▶ [TASK OBJECTIVE]: The entries that follow include a run beginning at the line with "optPBE-vdW | - | 29.2 | - |" and ending at the line with "35.22 Å³/atom (diffraction) |"; restate that run word for word and leave the rest out.

(TASK DATA begins)

DFT results

HfO2 (P42/nmc), +2% uniaxial strain along [001] by PBEsol -> calculated E_g 4.7 eV; vs experimental value: HfO2 (phase not stated): band gap = 6.0 eV (gate oxide)
MnFe2 (C2/m) by PBEsol -> minimum distance from Mn to its nearest neighbors 2.454 angstrom, maximum first-shell Mn–neighbour separation r_max 2.467 angstrom
AlB7N8 (Imm2) by PBE+D3(BJ) -> volume 9 Å³ per atom
CuAlTi2O6 (R3), uniaxial [1-100] strain of -2% by r2SCAN -> volume 10 Å³ per atom
VNbN2 (P-6m2), (11-20) biaxial strain, ε = +2% by PBEsol (remark: doubtful: it includes the strain energy of another functional's geometry) -> E_strain 26.06 meV atom⁻¹
bixbyite In2O3, (001) biaxial strain, ε = -3% by mBJ -> calculated E_g 3.1 eV; vs experimental value: unstrained In2O3 (bixbyite, Ia-3): band gap = 2.7 eV (indirect, from optical absorption, approximate)
GaGe11 (Cm) by LDA (remark: doubtful) -> average DOS within approximately ±0.4 eV of the Fermi level 0.376 states/eV per atom
double perovskite Ba2CoMoO6 by r2SCAN -> ρ 6.673 g cm⁻³, ⟨d_NN⟩ 2.135 angstrom, lattice parameter a 8.057 angstrom, mean distance between the cobalt site and the 6 closest atoms 2.091 angstrom; vs experimental value: a = 8.086 Å (diffraction)
LiZnN (P4/nmm) by PBE -> volume 11 Å³ per atom; vs experimental value: LiZnN (F-43m): volume = 9.67 Å³/atom (diffraction)
Au4OS (P-43m) by PBE -> ΔE_f 0.0 eV per atom
AuBSe2 (P3m1), -4.5% biaxial strain in the (0001) plane by PBE+D3(BJ) -> lattice parameter a 2.923 angstrom, unit-cell edge length c 9.484 angstrom, ρ 8.652 g cm⁻³, ⟨d_NN⟩ 2.210 angstrom, minimum distance from B to its nearest neighbors 1.972 angstrom, maximum first-shell B–neighbour separation r_max 1.975 angstrom
CuAu-ordered Al0.5Ga0.5N, (001) biaxial strain, ε = +2% by PET-MAD-S 1.6+D3(BJ) (machine-learned potential) -> volume 11 Å³ per atom
ordered Hf0.75Zr0.25O2 (Cmmm), pressurized to 5 GPa by PBE0@PBE -> calculated E_g 6.2 eV
LiAuTe (Fddd) by PBE -> volume 27 Å³ per atom
WNb3 (Pmma), lattice fixed to that of WMo3 by PBEsol -> calculated E_g 0.0 eV
Y5N3P2 (R-3m) by PBE -> calculated E_g 0.0 eV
DFT results

Calculations on IrSe2 in R-3m with rev-vdW-DF2 (remark: doubtful: the average over energy may be far from the value at the Fermi level itself, and can even change the other way) yield a density of states within about 0.2 eV of the Fermi energy of 0.932 states/eV per atom.
With PBEsol, we obtain for SnNi$_2$PtSc$_4$ in R$\bar{3}$m, #166 a density of states within about 0.2 eV of the Fermi energy of 0.717 states/eV per atom, a Hill-averaged shear modulus G$_H$ of 32.36 GPa, an E$_{Hill}$ of 88.73 GPa, an elastic constant C$_{11}$ of 159.1 GPa, an elastic constant C$_{12}$ of 103.9 GPa and an elastic constant C$_{13}$ of 81.94 GPa.
With LDA, we obtain for YAg2Al2 in I4/mmm a density of states within about 0.2 eV of the Fermi energy of 0.524 states/eV per atom.
With WC, we obtain for Ba4Ga3Ge in Pmm2 a density of states within about 0.2 eV of the Fermi energy of 0.968 states/eV per atom.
First-principles data

| Formula | Space group | System | Method | Remark | Volume [A^3/atom] | lab value |
|---|---|---|---|---|---|---|
| Au2HgSiS3Te | Cm | +1.5% biaxial strain in the (001) plane | SCAN+rVV10 | - | 24.1 | - |
| Pb3SnSeTe3 | P4/mmm | +1% biaxial strain in the (001) plane | GFN1-xTB (tight binding) | - | 28.5 | - |
| cubic Cu3Hf | Pm-3m | - | optB88-vdW | - | 14.6 | - |
| Ca2RuGaN | P4/mmm | - | PET-OMat-S (machine-learned potential) | - | 19.0 | - |
| NiSn2 | I4/mcm | - | HSE12s | - | 18.6 | - |
| tetragonal ZnBeS2 | P-4m2 | under biaxial strain of +1.5% in the (001) plane | DFT (r2SCAN) | - | 17.2 | - |
| BaIrPdO6 | P312 | -1.6% biaxial strain in the (0001) plane | hybrid DFT (HSE06) | - | 14.8 | - |
| rhombohedral ordered Cd0.2Zn0.8S0.6Te0.4 | R3m | - | MACE-MPA-0 (machine-learned potential) | - | 25.1 | - |
| cubic GaFe2Mn | Fm-3m | - | SevenNet-l3i5 (machine-learned potential) | not the ground state | 11.7 | - |
| cubic Zn4AgZr | F-43m | - | hybrid DFT (HSE06) | - | 16.4 | - |
| Sb4AlN5 | I-4m2 | - | DFT (PBEsol) | - | 16.3 | - |
| tetragonal NiRu2W | P4/mmm | +2% [001] uniaxial strain | optB86b-vdW | - | 13.4 | - |
| hexagonal RbBC | P6_3/mmc | - | DFT-LDA | - | 12.3 | - |
| trigonal ordered W0.75Mo0.25S0.75Se1.25 | P3m1 | pressurized to 4.5 GPa | r2SCAN+D3(BJ) | - | 18.2 | - |
| Mg2GeO4 | Imma | at 4 GPa | DFT (r2SCAN) | - | 10.0 | Mg2GeO4 (Fd-3m) at ambient pressure: volume 10.01 Å³/atom (diffraction) |
| trigonal Mo2V3TiC3 | P3m1 | - | DFT (r2SCAN) | - | 11.7 | - |
| orthorhombic hafnium(IV) sulfide | Pca2_1 | - | DFT (r2SCAN) | - | 19.8 | - |
| cubic PdLi2H6 | Fm-3m | - | DFT (PBEsol) | - | 7.8 | - |
| Ca2ScC3 | Immm | - | DFT-LDA | - | 15.5 | - |
| SrBiAsO6 | P312 | - | SG4 | - | 14.3 | - |
| cubic InPtRhMn | F-43m | - | PET-OMat-S (machine-learned potential) | - | 16.1 | - |
| Pb2Zn3Se4Te | R3m | - | DFT (r2SCAN) | - | 29.0 | - |
| hexagonal Al5Ru | P-62m | - | optB88-vdW | - | 15.1 | - |
| Ga2AlP2As | P-3m1 | - | DFT (PBEsol) | - | 17.1 | - |
| hexagonal titanium(IV) telluride | P6_3mc | under biaxial strain of +4.5% in the (0001) plane | r2SCAN+D3(BJ) | - | 29.1 | unstrained TiTe2 (P-3m1): volume 26.76 Å³/atom (diffraction) |
| rhombohedral ordered InP0.75Sb0.25 | R3m | - | optPBE-vdW | - | 29.2 | - |
| tetragonal In3IrLa | I4mm | - | N12 | - | 23.9 | - |
| orthorhombic caesium lead chloride | Cmcm | - | r2SCAN+SOC | - | 34.1 | CsPbCl3 (Pm-3m): volume 35.22 Å³/atom (diffraction) |
| tetragonal CoMnSe2 | P-4m2 | - | optB86b-vdW | doubtful | 18.8 | - |
| CuAlS2 | P-4m2 | at 3 GPa | AM05 | - | 17.8 | CuAlS2 (I-42d) at ambient pressure: volume 18.57 Å³/atom (diffraction) |
| monoclinic Al2Ni | P2_1/m | - | DFT-LDA | - | 12.7 | - |
| monoclinic N2S3O | Cc | pressurized to 4 GPa | rVV10 | - | 15.5 | - |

crystal, symmetry, case, method, mean atomic volume [Å³ per atom]
Al₂GeSe, I4̄2d, (001) plane strained biaxially by -2.4%, GGA-PBEsol, 23.2
CaScSn₆, P4/mmm, -, GGA-PBEsol, 24.7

Task: estimate the LDA (SIESTA, on a learned potential's structure, single-ζ, transmission mesh ang: 180) result for a Σ19(116) grain boundary in Cu with S at interstitial site 1, substitutional S at the loose site and a vacancy at the tight site.
Answer: area-specific resistance (ASR) 0.5867 fΩ m²

Task: estimate the LDA (SIESTA, relaxed, single-ζ, mesh ang: 36, transmission mesh ang: 180) result for the Co Σ5(210) GB with B inserted into cavity 1.
Answer: area-specific resistance (ASR) 0.4982 fΩ m²

Task: estimate the HSE06 + spin-orbit coupling result for Ga for Si in the film (site 5, with 7 Ti and 1 Si as neighbours) at a contact of amorphous Ti0.50Si0.50 on Si, sample 9.
Answer: ΔE_seg (bulk reference) -0.837 eV and electron Schottky barrier shift ΔφBn 0.00402 eV

Q: What does PET-MAD (a learned potential) give for the Ir Σ5(210) GB with two S interstitials (sites 1 and 2)?
A: The average segregation energy per defect is -1.66 eV and the grain boundary excess volume is 2.27 Å.

Q: What does a tunnelling model on r²SCAN (VASP, relaxed) give for the B_Si point defect in layer 2 of Si0.5Ge0.5/a-Ni0.50(Si,Ge)0.50 interface sample 4 (site 4, coordination environment: 1 Ni, 2 Ge, 2 Si)?
A: The base-10 logarithm of the contact resistivity in Ω·cm² is -9.25.

Task: estimate the r²SCAN (CP2K, on a learned potential's structure) result for the Rh Σ5(210) GB with two F interstitials (sites 1 and 2).
Answer: area-specific resistance (ASR) 1.159 fΩ m²

Task: estimate the PET-MAD (a learned potential) result for a Σ5(210) boundary in rhodium with S occupying interstice 1 and F occupying interstice 2.
Answer: average segregation energy per defect -1.82 eV, boundary energy γ -2.24 J/m^2 and grain boundary excess volume 1.64 Å

Q: What does PET-MAD (a learned potential) give for a Σ5(310) grain boundary in W with B in hole 1 and B in hole 2?
A: The average segregation energy per defect is -3.09 eV and the grain boundary excess volume is 0.873 Å.

Q: What does PET-MAD (a learned potential) give for oxygen on a monolayer of Rh on Rh on Ru(0001) at +1% strain?
A: The O adsorption energy at 1/4 ML coverage is -3.09 eV, the differential Ead of O (θ from 1/4 to 1/2 ML) is -2.57 eV, the differential O adsorption energy from 1/2 to 1 ML is -1.60 eV and the vertical vibrational frequency of oxygen at a coverage of 1/4 monolayer is 489 cm-1.

Q: What does PET-MAD (a learned potential) give for O* on the Au(111)-supported Os monolayer?
A: The O adsorption energy at 1/4 ML coverage is -5.43 eV, the differential Ead of O (θ from 1/4 to 1/2 ML) is -4.00 eV, the differential O adsorption energy from 1/2 to 1 ML is -3.04 eV and the vertical vibrational frequency of oxygen at a coverage of 1/4 monolayer is 349 cm-1.

Q: What does r²SCAN (VASP, relaxed, spin orbit: False) give for Sb for Si in the film (site 2, with 3 Ti and 2 Si as neighbours) at a contact of amorphous Ti0.33Si0.67 on Si, sample 3?
A: The ΔE_seg (bulk reference) is -1.40 eV, the electron Schottky barrier shift ΔφBn is -0.123 eV and the dopant-induced volume change is 5.36 Å³.

Q: What does PET-MAD (a learned potential) give for O adsorbed on monolayer Tc on Ti/Ru(0001)?
A: The O adsorption energy at 1/4 ML coverage is -4.66 eV, the differential Ead of O (θ from 1/4 to 1/2 ML) is -4.02 eV, the differential O adsorption energy from 1/2 to 1 ML is -3.93 eV and the vertical vibrational frequency of oxygen at a coverage of 1/4 monolayer is 540 cm-1.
r2SCAN run on diffusion of the interstitial O along the Σ3 (112)[1-10] symmetric tilt grain boundary in CsCl-type RhAl (remark: not checked against measurements) finished: energy of the defect at the boundary minus that of the same defect in bulk RhAl = -1.74 eV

Calculated properties

Crystal	System	Theory	Remark	Segregation energy from substitutional solution in bulk molybdenum (negative when the solute is bound) [eV]
Mo (bcc) sigma-5 (210)[001] symmetric tilt boundary containing Al	one Mo atom replaced by solute per 0.89 nm² of GB, 0.3 Å from the boundary plane	r2SCAN meta-GGA	this method missed its lab check	-0.27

DFT results

Rb₂BePo₂ (#72); r2SCAN+rVV10; electron mass parallel to the c-axis 0.18 m_e; electron effective mass along [010] 0.19 m_e; m_e* along a 0.19 m_e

{"formula": "MnCu₃Ba₄O₁₂", "sg": "Im3̄m", "xc": "r²SCAN", "energy of formation [eV per atom]": -1.69}
{"formula": "KVCl3", "sg": "P63/mmc", "xc": "r²SCAN+rVV10", "density [g/cm³]": 2.72, "cohesive energy [eV/atom]": 3.96}
{"formula": "AgC", "sg": "P-6m2", "xc": "HSE", "calculated least direct gap [eV]": 3.05}
{"formula": "MgRh4As2", "sg": "P42/mnm", "xc": "r²SCAN", "net moment [μB per atom]": 0.00}
{"formula": "Y2Pt3Ge", "sg": "P63/mmc", "xc": "a learned potential, which relaxed it where DFT didn't", "volume, as a learned potential alone relaxes it [Å³ per atom]": 18.05, "formation energy, as a learned potential alone relaxes it [eV per atom]": -1.122, "energy above rivals, as a learned potential alone relaxes it [meV per atom]": 50}
{"formula": "Mn₂O₃", "sg": "R3̄", "xc": "r²SCAN", "density [g/cm³]": 5.23, "energy above competing phases [meV/atom]": 4, "cohesive energy [eV/atom]": 5.06, "measured": "Mn2O3 (phase not stated): density 4.8 g/cm³, cohesive energy 4.76 eV per atom"}
{"formula": "AlMg₂KS₄", "sg": "I4̄2m", "xc": "HSEsol", "volume [Å³ per atom]": 22.6}
{"formula": "AlMnLiAs₂", "sg": "P4̄m2", "xc": "r²SCAN", "energy of formation [eV per atom]": -0.60}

At the DFT-r2SCAN level, Nb2Mo2WAl [Cm] shows a ρ_calc of 9.914 g/cc, an average nearest-neighbor distance ⟨d_NN⟩ of 2.704 angstrom, a cell length a of 9.920 angstrom, a b-axis length of 3.219 angstrom, a lattice constant c of 6.490 angstrom and a lattice parameter β (conventional cell) of 107.9 °.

(TASK DATA ends)

▶ [ANSWER BOX]:
| rhombohedral ordered InP0.75Sb0.25 | R3m | - | optPBE-vdW | - | 29.2 | - |
| tetragonal In3IrLa | I4mm | - | N12 | - | 23.9 | - |
| orthorhombic caesium lead chloride | Cmcm | - | r2SCAN+SOC | - | 34.1 | CsPbCl3 (Pm-3m): volume 35.22 Å³/atom (diffraction) |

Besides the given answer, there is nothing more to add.